There is a sub-set of issues that could be termed “shared concerns,” where the “global concerns” criteria would not apply, but where global knowledge products, benchmarking and exchange will be helpful for countries, and could generate economies of scale for countries. Topics within maternal health would fall here, MDG might fall here, NCD might fall here. Yet here there are capacity constraints, so the organization will have to be selective within this category.

By limiting WHO’s space to global and shared concerns as defined here, it is possible to distinguish a unique WHO role and, using this unique space, inform priorities (see 2).

(2) Define “priority”:

A “priority” is the set of activities that is fully funded and adequately staffed. If we understand “priority” in this way, the Executive Board will not force the WHO to list everything that is good in the world in its documents, but only that which will be financed. Ideally, that which will be financed will flow directly from the definition of “global and shared concerns”.

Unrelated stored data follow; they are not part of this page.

Calculated properties

Experimentally, Bi2Te3 (R-3m) has a volume of 33.87 Å³/atom (diffraction). Calculations on rhombohedral Bi2Te3 (space group R-3m) with GGA-PBEsol yield a volume per atom of 32.4 Å³/atom.
Calculations on LuKS2 (space group R-3m) (pressure: 0.5 GPa) with r²SCAN yield a frequency of the lowest Γ-point optical mode (negative values denote imaginary frequencies) of 111.3 cm^-1.
Calculations on Sn2HfTiO6 (space group Fm-3m) with GGA-PBEsol yield a volume per atom of 12.8 Å³/atom.
With GFN1-xTB (tight binding), we obtain for Sn3ScSi4 (space group Pm-3m) (under biaxial strain of +0.75% in the (001) plane) a strain-induced change in total energy of 2.007 meV per atom and a mean in-plane stress (negative in compression) of 2.214 GPa.
Calculations on In2SeS (space group R3m) with r2SCAN+D3(BJ) yield a volume per atom of 28.0 Å³/atom.
Calculations on AlInSe3 (space group P63/mmc) with GGA-PBE yield a ΔEf of -0.56 eV/atom.
Calculations on Na2KPS4 (space group I-42m) (in the KAg2PS4 lattice) with MACE-MPA-0 (machine-learned potential) yield a frequency of the lowest Γ-point optical mode (negative values denote imaginary frequencies) of 33.86 cm^-1.
Experiment gives HfSiO4 (I41/amd) a formation enthalpy of -2050 kJ/mol (powder, 298 K, drop solution calorimetry). Calculations on HfSiO4 (space group P63mc) with r²SCAN yield a ΔEf of -3.23 eV/atom.
Calculations on Ga3PAsSb (space group Cm) with GGA-PBEsol yield a ΔEf of -0.25 eV/atom.
Calculations on a 2D slab of GeSe (biaxial strain ε∥ = +1.5%) with GGA-PBEsol yield an ionisation energy of 4.52 eV.
With PET-MAD-S 1.6 (machine-learned potential), we obtain for Mg4SSe3 (space group Cm) a ΔEf of -1.52 eV/atom.
With rev-vdW-DF2, we obtain for GaCBr (space group P-3m1) (in the GaCI lattice) a ⟨dNN⟩ of 2.105 Å and a mean bond length between the Br site and its 3 nearest neighbours of 2.719 Å.
When MgO (Fm-3m) is measured, the density is 3.581 g/cm³. With GGA-PBEsol, we obtain for MgO (space group P63/mmc) a density ρ of 1.867 g/cm^3, a ⟨dNN⟩ of 1.894 Å, a lattice constant a of 3.280 Å and a shortest Mg nearest-neighbor distance of 1.894 Å.
With SevenNet-l3i5 (machine-learned potential), we obtain for FeCo3 (space group Pm-3m) a volume per atom of 11.2 Å³/atom.
Measurements on SiO2 (P42/mnm) at ambient pressure find a highest zone-centre phonon of 966.2 cm⁻¹ (Raman). Calculations on rutile-type SiO2 (pressure: 12 GPa) with GGA-PBE (remark: without LO-TO splitting) yield a highest-frequency Γ mode without LO–TO splitting of 956 cm^-1.
As measured, unstrained Fe0.75Co0.25 (alloy, Im-3m) has a saturation moment per atom of 2.45 μB (magnetization). With DFT-LDA, we obtain for CoFe3 (space group Cmmm) ([001] axis strained uniaxially by -0.75%) a net magnetization of 1.95 μB/atom.
Calculations on Na2CO3 (space group C2/m) (-1.5% biaxial strain in the (001) plane) with mBJ (remark: doubtful) yield a hole effective mass (harmonic mean over directions) of 3.889 m_0.
With r²SCAN, we obtain for MgTaNbO6 (space group P-421m) (-1.6% uniaxial strain along [001]) a strain-induced change in total energy of 3.115 meV per atom and a longitudinal stress in uniaxial tension (+) or compression (−) of -5.531 GPa.
With PET-MAD-S 1.6 (machine-learned potential), we obtain for Li4AgI5 (space group I4/mmm) a volume per atom of 27.3 Å³/atom.
Calculations on RuFe (space group P4/mmm) ([100] axis strained uniaxially by -1%) with GGA-PBEsol (remark: doubtful; without LO-TO splitting) yield a highest-frequency Γ mode without LO–TO splitting of 170 cm^-1.
When S (Fddd) at ambient pressure is measured, the volume is 25.32 Å³/atom (diffraction). With PBE+D4, we obtain for S (space group P3221) (pressure: 1 GPa) a volume per atom of 21.4 Å³/atom.
Calculations on rock-salt HfC (space group Fm-3m) with rSCAN yield a volume per atom of 12.4 Å³/atom.
Calculations on ScAlN2 (space group P-4m2) with MACE-MPA-0+D3(BJ) (machine-learned potential) yield a ΔEf of -1.53 eV/atom.
With PW91, we obtain for Al3P2As (space group P3m1) (-2.4% biaxial strain in the (0001) plane) a calculated energy band gap of 1.14 eV.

(3) Decide on a priority-setting process with agreed and transparent rules of the game:

When health systems are forced to ration care, they frequently resort to an explicit priority-setting process that combines technical inputs like cost-effectiveness with ethical, equity, budgetary, capacity and other considerations in order to reach a decision that is durable and defensible. Such processes recognize the political and economic forces at play, and manage them through commonly agreed rules of the game.

As the priority-setting “facilitator”, WHO can set these rules of the game for its governing bodies, starting from the basic definitions proposed here.

Imagine the following:

Once criteria for a “global concern” has been established and agreed, a technical dossier would be prepared around each proposed area – that would describe how the area/activity met the “global concern” criteria along with its cost and budget requirements. An expert committee –built off the CMH global public goods working group- could assess the dossiers and make a recommendation for a short list of “global concerns”. The short list and attached dossier could go the Executive Board, who would have to consider the technical evidence and other criteria, understand the trade-offs (fully funding IHR implies removing funding from x), deliberate and come to a final recommendation. That final recommendation would be submitted to the Assembly.

In this way, global concerns are first priority, are well justified and are fully funded and staffed. A subsequent process for the “rest” would have to be undertaken progressively.

I don’t think WHO wants to get into an independent evaluation of “what it does best” at this time, as it will only be an opportunity to pile on and a disincentive for future financial support. Rather, the WHO should stop with the large, broad categories of activities that fail to delimit its unique role, and repackage the process of setting priorities to respond to genuinely global concerns.